As I told you before, you should be flexible. Some function like sine, and cosine, logarithm, blah, blah, blah... then you should use something else, polar coord won't help these cases, I think.
Now look at the thread I've shown you to see if you can get it. :)

 

[pivoxa15]

Uhmm, this is not quite correct... :)

3. There is no neighbourhood of (0, 0) that the function is defined for every x, and y in that neighbourhood.
------------------
The limit:
\lim_{(x, \ y) \rightarrow (0, \ 0)} |xy| \ln|xy|
does not exist. Since the function is not defined along the x, or y-axis (number 3).
The limit still does not exist even if it does evaluate to 0 as you approach it along the x = ky path, or y = kx (k is not 0), or even in a parabolic path like y = x² (Or whatever path you like )...
However, the limit \lim_{(x, \ y) \rightarrow (0, \ 0)} (|x| + |y|) \ln (|x| + |y|) = 0 (explained in the previous post). Notice that the function is defined for every pair of (x, y), but (0, 0). Right?

How sure are you have criteria 3? Where did you get the information from?

Why do you need a whole defined (by the function) neibourhood around the origin in order for the limit to exist? Why not just allow at least one point on any neighbourhood around the origin to exist?

 

[VietDao29]

How sure are you have criteria 3? Where did you get the information from?

Why do you need a whole defined (by the function) neibourhood around the origin in order for the limit to exist? Why not just allow at least one point on any neighbourhood around the origin to exist?

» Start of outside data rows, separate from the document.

Crystal; Functional; Remark; Effective work function [eV]
Tl3Pt/a-SiO2 gate stack; ML-DFT (r2SCAN); "a learned potential made the glass; this method failed a lab check"; 3.7
Nb3Co/a-HfSiO4 gate stack; ML-DFT (r2SCAN); "a learned potential made the glass; this method failed a lab check"; 4.1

H12MgN6Sr2(0001) surface (R-3)
functional: ML-DFT-r2SCAN
ionisation energy: 4.26 eV

CdGeMgS4(100) surface (I-4)
functional: ML-r²SCAN+rVV10
ionisation energy: 6.58 eV

MgS3Zn2(100) surface (Cmc2_1)
functional: ML-DFT-r2SCAN
ionisation energy: 6.77 eV

silver indium sulfide(11-20) surface (P6_3mc)
functional: ML-r²SCAN+rVV10
ionisation energy: 5.84 eV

Estimates, from a fitted model

# ML-estimated compression modulus [GPa]; ML-estimated highest phonon frequency [cm⁻¹]
La2Y5F21 | 99, 500
CrRhNi | 199, 250
Te2Pd0.83Au0.17 | 63, 180
Nd6Mn23 | 75, 260
BSe | 41.0, 1000
YCoSbO | 102, 480
PbMnO2 | 65, 500
KCaCl3 | 23.7, 270
SrCaZnOsO6 | 151, 760
Yb4Ir7P6 | 187, 430
Fe1.95Co0.05Mn2O7 | 191, 710
Bi2P2Pd3Tb2 | 98, 340
InH10Se2I5O | 9.6, 2500
SrFe2(SiO4)2 | 91, 1100
Sr13Si10H12Se34F10 | 31.7, 1500
Ni4Sb10.96Sn1.04 | 88, 220
Zr1.9Pd2Si1.1 | 162, 350
Eu2Si4O11 | 93, 1100
CoEu4 | 17.0, 130
Hf3SO9 | 148, 1200
AgB | 122, 960
ZnSr3Ti4O12 | 157, 780
B2Pt | 274, 860
Y2Si2PbS8 | 47.3, 560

crystal & symmetry & system & method & result \\
\hline
Zr$_3$Pd$_5$Pt$_{10}$C$_3$ & P4/mmm, no. 123 & (1 1 2)-oriented surface & ML-BEEF-vdW, on RPBE's structures & adsorption energy of H by BEEF-vdW -0.55 eV \\
Ti4ON3 & R-3m & (01-18) surface & ML-r2SCAN & adsorption energy of O by r2SCAN -1.50 eV \\
ScNi$_2$As$_2$ & Amm2, no. 38 & (0 5 1)-oriented surface & an ML model of the study of adsorption in HSE06+D4 (starting from r2SCAN's structures) & adsorption energy of S by HSE06+D4 -1.68 eV \\
La$_2$MnSe$_4$ & Fd$\bar{3}$m, no. 227 & (1 0 0)-oriented surface & ML-RPBE & adsorption energy of OH by RPBE 0.22 eV \\
Pt$_7$AuGe$_2$ & I4/mmm, no. 139 & (1 1 6)-oriented surface & ML-RPBE & adsorption energy of O by RPBE 1.22 eV \\
Sc$_5$Co$_2$Sn & I4/mcm, no. 140 & (4 1 1)-oriented surface & ML-RPBE & adsorption energy of C by RPBE 1.17 eV \\
Sc$_3$Ge$_2$ & P$\bar{6}$m2, no. 187 & (11$\bar{2}$2)-oriented surface & ML-RPBE & adsorption energy of OH by RPBE -2.49 eV \\
Li2ZnGeAs2S2 & Pmn21 & (110) surface & an ML model of the study of adsorption in HSE06 (starting from r2SCAN's structures) & adsorption energy of H by HSE06 0.32 eV \\
Ni$_6$SnAs & P4/mmm, no. 123 & (1 1 2)-oriented surface & ML-RPBE & adsorption energy of CO by RPBE -1.68 eV \\
Nb$_4$VRu$_5$ & P4/mmm, no. 123 & (1 1 1)-oriented surface & an ML model of the study of adsorption in HSE06 (starting from r2SCAN's structures) & adsorption energy of NH3 by HSE06 -1.21 eV \\
Fe$_2$Pt$_3$Al & P4/mmm, no. 123 & (0 0 1)-oriented surface & ML-r2SCAN & adsorption energy of NH3 by r2SCAN -0.98 eV \\
BaPtSn$_3$ & I4mm, no. 107 & (1 0 0)-oriented surface & an ML model of the study of adsorption in HSE06 (starting from r2SCAN's structures) & adsorption energy of H by HSE06 -0.09 eV \\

# Learned estimates of DFT results for materials that may not exist

orthorhombic SrCaSn (Pnma), aluminum substituting for tin (AlSn)
functional: ML-HSE06
remark: further charges may be stable
ε(+/0) − E_v: 0.01 eV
Estimates from a network trained on simulations for known or invented materials:

ML-PBEsol gives orthorhombic SmYbGa2 (#63) (remark: 4f levels left out) an estimated bandgap energy of 0.00 eV.

ML-r2SCAN+rVV10 gives YIn3Te6 (P21/m) an estimated bandgap energy of 0.06 eV.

By the definition of limit of 2 variable function, we haveL
\lim_{\substack{x \rightarrow p \\ y \rightarrow q}} f(x, \ y) = L
if and only if:
For every ε > 0 there exists a δ > 0 such that for all real numbers x, y with 0 < ||(x,y)-(p,q)|| < δ, we have |f(x,y)-L| < ε
Where ||(x,y)-(p,q)|| represents the Euclidean distance.
Now, let's look at the bolded part:
0 < ||(x,y)-(p,q)|| < δ, that means that there must exist a circular region with radius δ (excluding the center (p, q)), such that for every point (x, y) in that region, we have: |f(x,y)-L| < ε.
So if there happens to be some point (x, y) in that circular region that the function f(x, y) is not defined, then is |f(x,y)-L| defined?
No, right? So can we say that: for every number x, y in that region, the following statement is true |f(x,y)-L| < ε? Again, it's no, right?
So again, if there exists no circular region arround (p, q) (excluding the point (p, q) itself), that for every pair of number (x, y) the function f(x, y) is defined, then the limit does not exist (as it violates the definition).
Now can you get it? :)

 

[pivoxa15]

I get it for this example. Can you prove why polar coords work and why sometimes it does not work?

 

[VietDao29]

I get it for this example. Can you prove why polar coords work and why sometimes it does not work?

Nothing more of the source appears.